After three workers fell to their deaths while repairing a communications tower, the insurance company for the responsible company denied coverage. In the recent case of Mid-Continent Casualty Company v. Global Enercom Management, Inc., ___ S.W.3d ___ (Tex. 2010)(10/1/01), the Supreme Court upheld that denial of coverage.
Global Enercom, which maintains communications towers, sent a written contract for repair work to All States; All States signed the contract and then returned it to Global. The contract required All States to provide insurance for Global. The boss of the three workers attempted to hoist them up the tower by using a pick-up truck to pull a rope attached to a pulley; when the rope broke, they fell to their deaths. Global subsequently signed the contract. The carrier denied coverage because of the “auto use” exclusion and the “subsequent-to-execution” exclusion. The Supreme Court ruled that the “auto use” exclusion in a CGL policy applied but that the “subsequent-to-execution” exclusion in a CGL and auto policy did not.

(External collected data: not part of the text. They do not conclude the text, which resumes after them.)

Experimentally, unstrained Mg2SiO4 (forsterite, Pnma) has an optical gap of 7.5 eV (single crystal, onset of absorption, possibly excitonic, band gap may be higher, optical transmission).
Task: estimate the DFT-HSE06 result for trigonal magnesium orthosilicate (Mg2SiO4) (space group P-3m1) (+1.5% equibiaxial strain in (0001), other strain components zero).
Answer: theoretical VBM–CBM gap 6.47 eV

Task: estimate the HSE12s result for Ti2Mo2C3N (space group Cmmm).
Answer: theoretical VBM–CBM gap 0.00 eV

Task: estimate the DFT-HSE06 result for monoclinic NaSbSe3 (space group C2/m).
Answer: theoretical VBM–CBM gap 1.83 eV

Task: estimate the DFT-r2SCAN result for tetragonal ordered Mg0.5Cd0.25Zn0.25Se (space group I-42m) (using the Mg2CdZnS4 cell parameters).
Answer: theoretical VBM–CBM gap 2.77 eV

Q: What does HSE06+D3(BJ) give for trigonal TiRe3S5Te3 (space group P3m1)?
A: The theoretical VBM–CBM gap is 0.00 eV.

When Cr3Ge (Pm-3n) is measured, the band gap is 0 eV (A15, a metal, no gap).
Q: What does DFT-r2SCAN give for A15 Cr3Ge?
A: The theoretical VBM–CBM gap is 0.00 eV.

Measurements on unstrained Si (4-layer polytype, P63/mmc) find a band gap of 1.2 eV (optical transmission).
Task: estimate the HSE12 result for hexagonal diamond Si (space group P63/mmc) (+1% uniaxial strain along [0001]).
Answer: theoretical VBM–CBM gap 1.28 eV

Q: What does DFT-HSE06 give for KAuH2 (space group R-3m)?
A: The theoretical VBM–CBM gap is 4.11 eV.

Q: What does DFT-r2SCAN give for monoclinic ordered PtGeTe0.5S0.5 (space group P21)?
A: The theoretical VBM–CBM gap is 0.32 eV.

Q: What does DFT-HSE06 give for tetragonal Mg4Sb2O (space group I4/mmm) (using the Mg4Bi2O cell parameters)?
A: The theoretical VBM–CBM gap is 0.56 eV.

Q: What does HSE12 give for monoclinic BeZn2CdSeTe3 (space group Pm)?
A: The theoretical VBM–CBM gap is 2.06 eV.

Q: What does AM05 give for orthorhombic ordered Hf0.25Zr0.75VSn (space group Amm2)?
A: The theoretical VBM–CBM gap is 0.00 eV.

Task: estimate the DFT-HSE06 result for triclinic ScZn2SbSO5 (space group P1).
Answer: theoretical VBM–CBM gap 3.00 eV

Task: estimate the rev-vdW-DF2 result for tetragonal Hf2MoPt (space group P4/mmm).
Answer: theoretical VBM–CBM gap 0.00 eV

Task: estimate the HISS result for orthorhombic ordered In0.2Ga0.2Al0.6P (space group Imm2) (+1% equibiaxial strain in (001), other strain components zero).
Answer: theoretical VBM–CBM gap 2.60 eV

Task: estimate the DD-PBE0 result for orthorhombic ordered Ga0.5Al0.5N (space group Pmn21).
Answer: theoretical VBM–CBM gap 4.67 eV

When unstrained Cu2GeSe3 (Imm2) is measured, the band gap is 0.78 eV.
Q: What does HSE12s give for orthorhombic Cu2GeSe3 (space group Imm2) (-0.5% biaxial strain in the (010) plane) (remark: doubtful)?
A: The theoretical VBM–CBM gap is 0.33 eV.

Task: estimate the DD-RSH-CAM result for orthorhombic MgCd2Zn3S6 (space group Pmm2).
Answer: theoretical VBM–CBM gap 3.50 eV

Task: estimate the DFT-HSE06 result for tetragonal ordered Mg0.2Zn0.8 (space group I4/m).
Answer: theoretical VBM–CBM gap 0.00 eV

Q: What does HSE03 give for trigonal GaAlNP (space group P3m1) (+4.5% uniaxial strain parallel to [0001])?
A: The theoretical VBM–CBM gap is 0.00 eV.

Q: What does DFT (LDA) give for tetragonal Al6As5Sb (space group P-4m2)?
A: The theoretical VBM–CBM gap is 0.99 eV.

Experimentally, unstrained LiO (P63/mmc) has an optical gap of 3.0 eV (powder, 295 K, UV/Vis diffuse reflectance).
Task: estimate the DFT-r2SCAN result for tetragonal lithium peroxide (LiO) (space group P42/mnm) (-0.8% uniaxial strain parallel to [100]).
Answer: theoretical VBM–CBM gap 3.85 eV

Task: estimate the HISS result for orthorhombic La2PdPtIn2Ga4 (space group C222).
Answer: theoretical VBM–CBM gap 0.00 eV

Task: estimate the HISS result for monoclinic VNb2N3 (space group Cm) (using the TaNb2N3 cell parameters).
Answer: theoretical VBM–CBM gap 0.00 eV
Simulation summary

Task: estimate the PBEsol result for Ta diffusion along the (10-11)[1-210] symmetric tilt grain boundary in hcp Ru (remark: the same calculation in r2SCAN missed its lab check).
Answer: diffusion activation energy along [1-210], including any defect formation 4.10 eV, diffusion activation energy along [10-1-2], including any defect formation 4.84 eV, change in diffusion activation energy from bulk to boundary (direction of lowest activation energy) -1.26 eV and activation energy of the triple product sδD_gb minus that of bulk diffusion (easiest direction) -1.66 eV

Q: What does r2SCAN give for a Zn atom (neighbours O at 1.92 and 2.00 Å; H at 1.62 and 1.67 Å; nearest metal Ga at 3.01 Å; 1.62 Å from the defect) at an O vacancy holding two H (charge +1; as two H on metals; the missing O was bonded to 1 Ga and 2 Zn; nearest metals Zn at 1.7 Å, Zn at 2.6 Å, Ga at 3.5 Å, Zn at 3.5 Å and Zn at 3.5 Å) in a-InGaZnO4 (remark: a learned potential made the glass; the isotropic part lacks core polarization; this form is never the stable one in HSE06)?
A: The ⁶⁷Zn Fermi contact coupling constant is -83.0 MHz, the smallest-magnitude principal value of the ⁶⁷Zn hyperfine tensor is -59.0 MHz, the principal ⁶⁷Zn hyperfine coupling constant of intermediate magnitude is -89.0 MHz and the ⁶⁷Zn HFC tensor principal value of greatest magnitude is -102 MHz.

According to RPBE on r2SCAN+rVV10 geometries, one Sb atom on free-standing monolayer 1H-MoS2 with O in place of both S atoms of one column (remark: the same calculation in r2SCAN+rVV10 missed its lab check; the saddle is unconfirmed) has an E_TS − E_free atom for penetration through the sheet of 6.58 eV and a relative energy of the pass-through transition state (zero: adatom on pristine sheet) of 6.38 eV.

At the DD-r2SCAN level, Lu at the Hf position in baddeleyite-type HfO2 (total spin moment of 1 μB in the 0 charge state and 0 μB in the -1 charge state) (remark: the same atoms are lower as another defect; the host also self-traps holes; such values missed their lab check) shows a vertical photoionization energy for hole emission from charge state 0 of 2.32 eV.

According to PBE0-D3(BJ)//ωB97X-D3(BJ), the gas-phase dissociative electron attachment e⁻ + In(NMe3) → In⁻ + NMe3 (remark: not checked against measurements; an atom's spin-orbit lowering may be too small) has a thermochemical threshold at 0 K of 0.04 eV.

According to scalar-relativistic r2SCAN, an isolated pair of neutral Cr and Zr atoms (lowest electronic state found, positive if the Zr end is positive) has a μ(R = 0.25 Å) of 3.96 D, a μ(R = 0.3 Å) of 3.75 D, a μ(R = 0.35 Å) of 2.31 D, a μ(R = 0.4 Å) of 1.64 D, a μ(R = 0.45 Å) of -0.11 D and a μ(R = 0.5 Å) of -2.40 D.

At the r²SCAN level, Mn on Si's site in Si2N2O (Cmc21) (in its lowest form at each charge) (remark: not checked against measurements) shows a relaxation volume of the defect with charge 0 of 4.1 Å³.

According to r2SCAN + T-matrix and Boltzmann transport, W at the Sn position in rutile SnO2 (P42/mnm) (+2 charge state, 1 × 10²⁰ defects per cm³, excluding scattering by free carriers, isotropic average) (remark: this method missed its lab check on dopants that give free carriers; the defect's scattering is probably a little low; the change in the bonds probably reaches beyond the atoms calculated) has a κ_L at 200 K of 47.4 W/(m·K), a κ_L at 400 K of 24.9 W/(m·K) and a κ_L at 600 K of 17.1 W/(m·K).

At the r²SCAN level, SrHgSn (P63mc) (geometry optimized at the r²SCAN level) (remark: its Fermi surface is small, so slight doping could change this greatly) shows a resistivity–mean free path product for transport along a, constant-λ approximation of 137 ×10⁻¹⁶ Ω m², a product of bulk resistivity and electron mean free path for current along c, with constant mean free path of 206 ×10⁻¹⁶ Ω m² and a resistivity scaling figure of merit ρλ (constant-λ approximation, from orientation-averaged σ) of 154 ×10⁻¹⁶ Ω m².

At the r2SCAN+rVV10 level, SiMe3(NHSiMe3) adsorbed on amorphous SiO2 with 4.1 F per nm² (molecularly adsorbed at 0.69 per nm²) (remark: one small patch, and a learned potential made the glass; the surface is metastable, as it has a lower form) shows a closest nonbonded contact between adsorbate H and surface O of 2.41 Å.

The parties disputed what caused the rope to break and the role of the pickup truck in the event. The Court employed, but not “as an absolute test,” the “Appleman/Couch” factors to analyze the “use” clause: “‘(1) the accident must have arisen out of the inherent nature of the automobile, as such, (2) the accident must have arisen within the natural territorial limits of an automobile, and the actual use must not have terminated, (3) the automobile must not merely contribute to cause the condition which produces the injury, but must itself produce the injury.'” Using these factors, “we conclude that the exclusion applies to this case as a matter of law.” The “nature” of the pickup is to “haul and tow.” The truck was leased for this job and had “eye hooks” that were used in the operation. The accident was within the truck’s “territorial limits” because the workers were “attached to the pulley system.” In addition, there is causation. Here, “the rope would not have broken if the truck was not used to hoist” the workers. Thus, the “‘auto-use’ exclusion in All States’s CGL policy precludes coverage for the accident under that policy.”
The “subsequent-to-execution” term excludes coverage for events unless they occur after the “insured contract” was executed. Here, it was not signed by Global until after the event. But, “execution” includes more than signing. A “contract need not be signed to be ‘executed’ unless the parties explicitly require signatures as a condition of mutual assent.” “‘The execution of a contract includes the performance of all acts necessary to render it complete as an instrument.'” In this case, there was mutual assent (which “can be inferred from the circumstances”) to the work, which had already begun. And the policies did not require “both parties to sign the insured contract.” Thus, this exclusion did not bar coverage in the CGL or auto policy.